The sun is shining, yet you’re stuck in the office, another urgent text will come in and a new string of email alerts pop up. As you are trying to climb a mountain of emails you become tempted to take a lunch break and find yourself late for your third meeting of the day; you’re feeling more stressed than ever.
Such scenarios of near-constant distraction at work have become the norm in today’s working life. Recent research conducted by Steelcase, the world leader in the provision of high performance workplace solutions, identifies that the way to increase productivity is not always about doing more focused work or putting in more hours. Instead, it’s about getting smarter about how to use your brain, learning its limitations as well as how to leverage its full capacity to direct our attention and inspire us in different ways throughout the workday.
Beatriz Arantes, psychologist and senior researcher at Steelcase said:
“Part of the problem of being distracted, and the solution, lies in ourselves. By changing our existing habits, we can gain more control of our brain – and our lives.
“As we become more knowledgeable about how our brain works and more attuned to the ebbs and flows of our attention, it becomes easier to recognise what our brain needs and when”.

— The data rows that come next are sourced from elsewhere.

Surrogate-model predictions

θ-Al2O3, Ta hopping between interstitial positions, q=+2 by estimated r²SCAN => migration barrier 1.38 eV
InGaZnO4 in P2/m, complex of a Hf-for-In substitution and a Na-for-Ga substitution (HfIn–NaGa), an ordered alloy by surrogate HSE => complex binding energy (neutral defects, positive = bound) 2.77 eV
m-HfO2, complex of an In-for-Hf substitution and a Re-for-Hf substitution (InHf–ReHf) by surrogate HSE => complex binding energy (Fermi level at the host's own trapped hole's level, positive = bound) 0.08 eV
zinc-blende SiGe, complex of a B-for-Si substitution and a Fe interstitial (B_{Si}–Fe_{i}), an ordered alloy by ML-predicted HSE => complex binding energy (B_{Si}′ + Fe_{i}× → (B_{Si}–Fe_{i})′, positive = bound) 0.09 eV
bixbyite In2O3, B hopping between interstitial positions, q=+1 by ML-predicted r²SCAN => migration barrier 1.63 eV
anatase TiO2, F hopping between interstitial positions, q=+1 by ML-r²SCAN => migration barrier 1.55 eV
GaN, complex of a Be-for-Ga substitution and a Ni-for-Ga substitution (BeGa–NiGa) by ML-predicted HSE (remark: shallow levels aren't counted) => acceptor ionization energy (0/1-) 0.71 eV
Si, complex of substitutional Pt and a vanadium interstitial by ML-predicted HSE => complex binding energy (EF at midgap, positive = bound) 1.24 eV
4H-SiC, complex of a Pd-for-Si substitution and a Ru-for-C substitution (PdSi–RuC) by ML-HSE (remark: shallow levels aren't counted) => (2+/1+) level relative to the valence band maximum 1.06 eV
ceria (CeO2) in Fm-3m, Al on Ce's site next to Sc on Ce's site by ML-estimated HSE (remark: shallow levels aren't counted) => donor ionization energy (1+/0) 2.58 eV
β-Si3N4 in P63/m, complex of a Hf-for-Si substitution and a P-for-N substitution (HfSi–PN) by ML-estimated HSE => complex binding energy (Hf_{Si}× + P_{N}•• + 2 h⁺ → (Hf_{Si}–P_{N})••••, positive = bound) 1.54 eV
wurtzite AlN in P63mc, Nb on Al's site next to interstitial C by ML-estimated HSE => complex binding energy (Nb_{Al}•• + C_{i}•• → (Nb_{Al}–C_{i})••••, positive = bound) -1.76 eV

Estimated by a model fitted to DFT

| Compound | Theory | Remark | Result |
|---|---|---|---|
| cubic ZrIr₃(100)/cubic TiC(100) | ML-r2SCAN+rVV10 | - | work of interfacial separation 3.85 J/m² |
| hexagonal SrAg₅(0001)/hexagonal Nd(0001) | ML-r2SCAN+rVV10 | - | work of interfacial separation 2.01 J/m² |
| hexagonal Ta₄AlC₃(0001)/trigonal SiO₂(10-10) | ML-r2SCAN+rVV10 | this method failed a lab check: work of separation | work of interfacial separation 3.31 J/m² |
| cubic ZrN(100)/monoclinic LuNbO₄(010) | ML-r2SCAN+rVV10 | this method failed a lab check: work of separation | work of interfacial separation 1.19 J/m² |
| Fm-3m Cu(100) on Pm-3m ZrRh3(110) | ML-r2SCAN+rVV10 | - | work of interfacial separation 3.46 J/m² |
| tetragonal BaS₃(001)/orthorhombic GeS(001) | ML-r2SCAN+rVV10 | - | work of interfacial separation 0.25 J/m² |
| Pb(001) on a B-terminated YB₂(0001) substrate | ML-r2SCAN+rVV10 | this method has passed no lab check, and failed one on pairs that react | work of separation (WoS) 2.2 J/m² |
| Im-3m Nb(110) on I41/amd ThSiO4(110) | ML-r2SCAN+rVV10 | this method failed a lab check: work of separation | work of interfacial separation 1.73 J/m² |
| tetragonal Ni₃P(110)/W(110) [Pm-3n] | ML-r2SCAN+rVV10 | - | work of interfacial separation 4.44 J/m² |
| tetragonal Pd₄S(001)/tetragonal SnO(001) | ML-r2SCAN+rVV10 | this method failed a lab check: work of separation | work of interfacial separation 2.14 J/m² |
| rhombohedral NaInSe₂(10-14)/tetragonal Ba₂SnO₄(001) | ML-r2SCAN+rVV10 | - | work of interfacial separation 0.75 J/m² |
| monoclinic Pt₅Se₄(001)/orthorhombic YSi(111) | ML-r2SCAN+rVV10 | - | work of interfacial separation 2.12 J/m² |
| rhombohedral RbErO₂(0001)/cubic SnF₃(111) | ML-r2SCAN+rVV10 | - | work of interfacial separation 0.82 J/m² |
| orthorhombic Hf₃AlN(010)/trigonal CdAs₂O₆(10-11) | ML-r2SCAN+rVV10 | this method failed a lab check: work of separation | work of interfacial separation 4.68 J/m² |
| cubic TiN(100)/orthorhombic Cr₃C₂(001) | ML-r2SCAN+rVV10 | - | work of interfacial separation 2.83 J/m² |
| cubic Pd(110)/monoclinic LaNbO₄(22-1) | ML-r2SCAN+rVV10 | this method failed a lab check: work of separation | work of interfacial separation 1.25 J/m² |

Estimates for ideal, clean interfaces

At the ML-r2SCAN+rVV10 level, Sn (100) [I4₁/amd] on Bi₂O₂S (011) [Pnnm] (remark: this method failed a lab check: work of separation) shows a work of interfacial separation of 0.6 J m⁻².
At the ML-r2SCAN+rVV10 level, SrGa₄ (101) [I4/mmm] on Cr (110) [Im3̄m] shows a work of interfacial separation of 2.8 J m⁻².
According to ML-r2SCAN+rVV10, HfW₂ (100) [Fd3̄m] on LuMg (100) [Pm3̄m] has a work of interfacial separation of 3.9 J m⁻².
At the ML-r2SCAN+rVV10 level, BaPd (010) [Cmcm] on YNiSb (100) [F4̄3m] (remark: this method failed a lab check: work of separation) shows a work of interfacial separation of 1.4 J m⁻².
According to ML-r2SCAN+rVV10, VIr₃ (110) [Pm3̄m] on NaScO₂ (101̄4) [R3̄m] (remark: this method failed a lab check: work of separation) has a work of interfacial separation of 1.1 J m⁻².
At the ML-r2SCAN+rVV10 level, RuO₂ (100) [P4₂/mnm] on CdTe (100) [F4̄3m] (remark: this method failed a lab check: work of separation) shows a work of interfacial separation of 0.8 J m⁻².
According to ML-r2SCAN+rVV10, MgB₂ (101̄0) [P6/mmm] on W₂C (101) [Pbcn] has a work of interfacial separation of 5.8 J m⁻².
According to ML-r2SCAN+rVV10, Ni₂Si (100) [Pnma] on Ti (0001) [P6₃/mmc] has a work of interfacial separation of 4.8 J m⁻².
According to ML-r2SCAN+rVV10, Rh (100) [Fm3̄m] on PbSe (100) [Fm3̄m] (remark: this method failed a lab check: work of separation) has a work of interfacial separation of 2.4 J m⁻².
At the ML-r2SCAN+rVV10 level, Sb (0001) [R3̄m] on SrBi₂Ta₂O₉ (100) [Cmc2₁] (remark: this method failed a lab check: work of separation) shows a work of interfacial separation of 0.4 J m⁻².
At the ML-r2SCAN+rVV10 level, GdNbO₄ (010) [C2/c] on Sr₃P₄ (010) [Fdd2] shows a work of interfacial separation of 0.9 J m⁻².
At the ML-r2SCAN+rVV10 level, W (100) [Pm3̄n] on Mo₃Si (100) [Pm3̄n] shows a work of interfacial separation of 6.5 J m⁻².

These calculated values have been blurred a little, so none is exact

compound & system & theory & remark & migration barrier E_m in the [0 0 1] direction [eV] \\
\hline
rutile SnO2 & migration of the iron interstitial, doubly positive, unpaired electrons: 4 & approximate DFT (r2SCAN) & In r2SCAN, at the highest saddle, a mostly filled level lies 0.29 eV above the host's conduction edge, so with that method's gap the defect may not hold this charge there & 0.42 \\
orthorhombic Si2N2O & migration of the palladium interstitial, singly positive, unpaired electrons: 1 & approximate DFT (r2SCAN) & - & 0.51 \\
Machine-learning estimates, not calculations

We ran surrogate r2SCAN+rVV10 on the CsCl-type TbMg(110)/β-Mg₂Si(110) interface (remark: this method failed a lab check: work of separation) and found that its W_sep is 1.53 J/m².
When the body-centered cubic Mo(110)/tetragonal InGaP₂(100) [zincblende (110)] interface is calculated with surrogate r2SCAN+rVV10 (remark: this method failed a lab check: work of separation), the W_sep is 2.96 J/m².
We ran surrogate r2SCAN+rVV10 on the cubic LaH₂(111)/rutile-type RuO₂(110) interface and found that its W_sep is 4.16 J/m².
We ran surrogate r2SCAN+rVV10 on the cubic LaH₂(111)/monoclinic Ta₆S(001) interface and found that its W_sep is 2.1 J/m².
We ran surrogate r2SCAN+rVV10 on P63/mmc Re(10-10) on Pm-3m VRh3(110) and found that its W_sep is 5.06 J/m².
When the tetragonal Pd₄S(100)/monoclinic As₂Te₃(001) interface is calculated with surrogate r2SCAN+rVV10 (remark: this method failed a lab check: work of separation), the W_sep is 2 J/m².
We ran surrogate r2SCAN+rVV10 on the hexagonal Sr(0001)/hexagonal Ru₇B₃(0001) interface and found that its W_sep is 2.81 J/m².
We ran surrogate r2SCAN+rVV10 on P63/mmc Sr(0001) on P-3m1 Ac2O3(0001) (remark: this method failed a lab check: work of separation) and found that its W_sep is 0.92 J/m².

Steelcase researchers and designers have identified three brain models and solutions that each require distinct behaviours and settings:
Focus – When we need to deeply focus on a task, it is important to avoid unwelcome distractions. Every time we switch our attention we burn through finite neutral resources and increase opportunities for the limbic system to hijack our focus. Switch off your phone, create a space that enables you to control external stimuli such as sound, sightlines, lightning and temperature to your own individual preferences.
Regenerate + Inspire – Although self-regulation is necessary for controlled attention it’s important to recognise that distractions can be an opportunity to give our brain the timeout it needs and then let our minds go where they will. Easy access to colleagues, nourishment and places to rest the mind can help cognitively-overwhelmed workers gain new perspective.
Activate – When we need to activate our mind, a key is to move our bodies. Although we may have learned otherwise at school, static sitting sabotages our ability to concentrate. By providing a work setting that incorporates opportunities for movement – whether a brainstorm session or a walk during a conference call, this activity refreshes the mind as well as the body.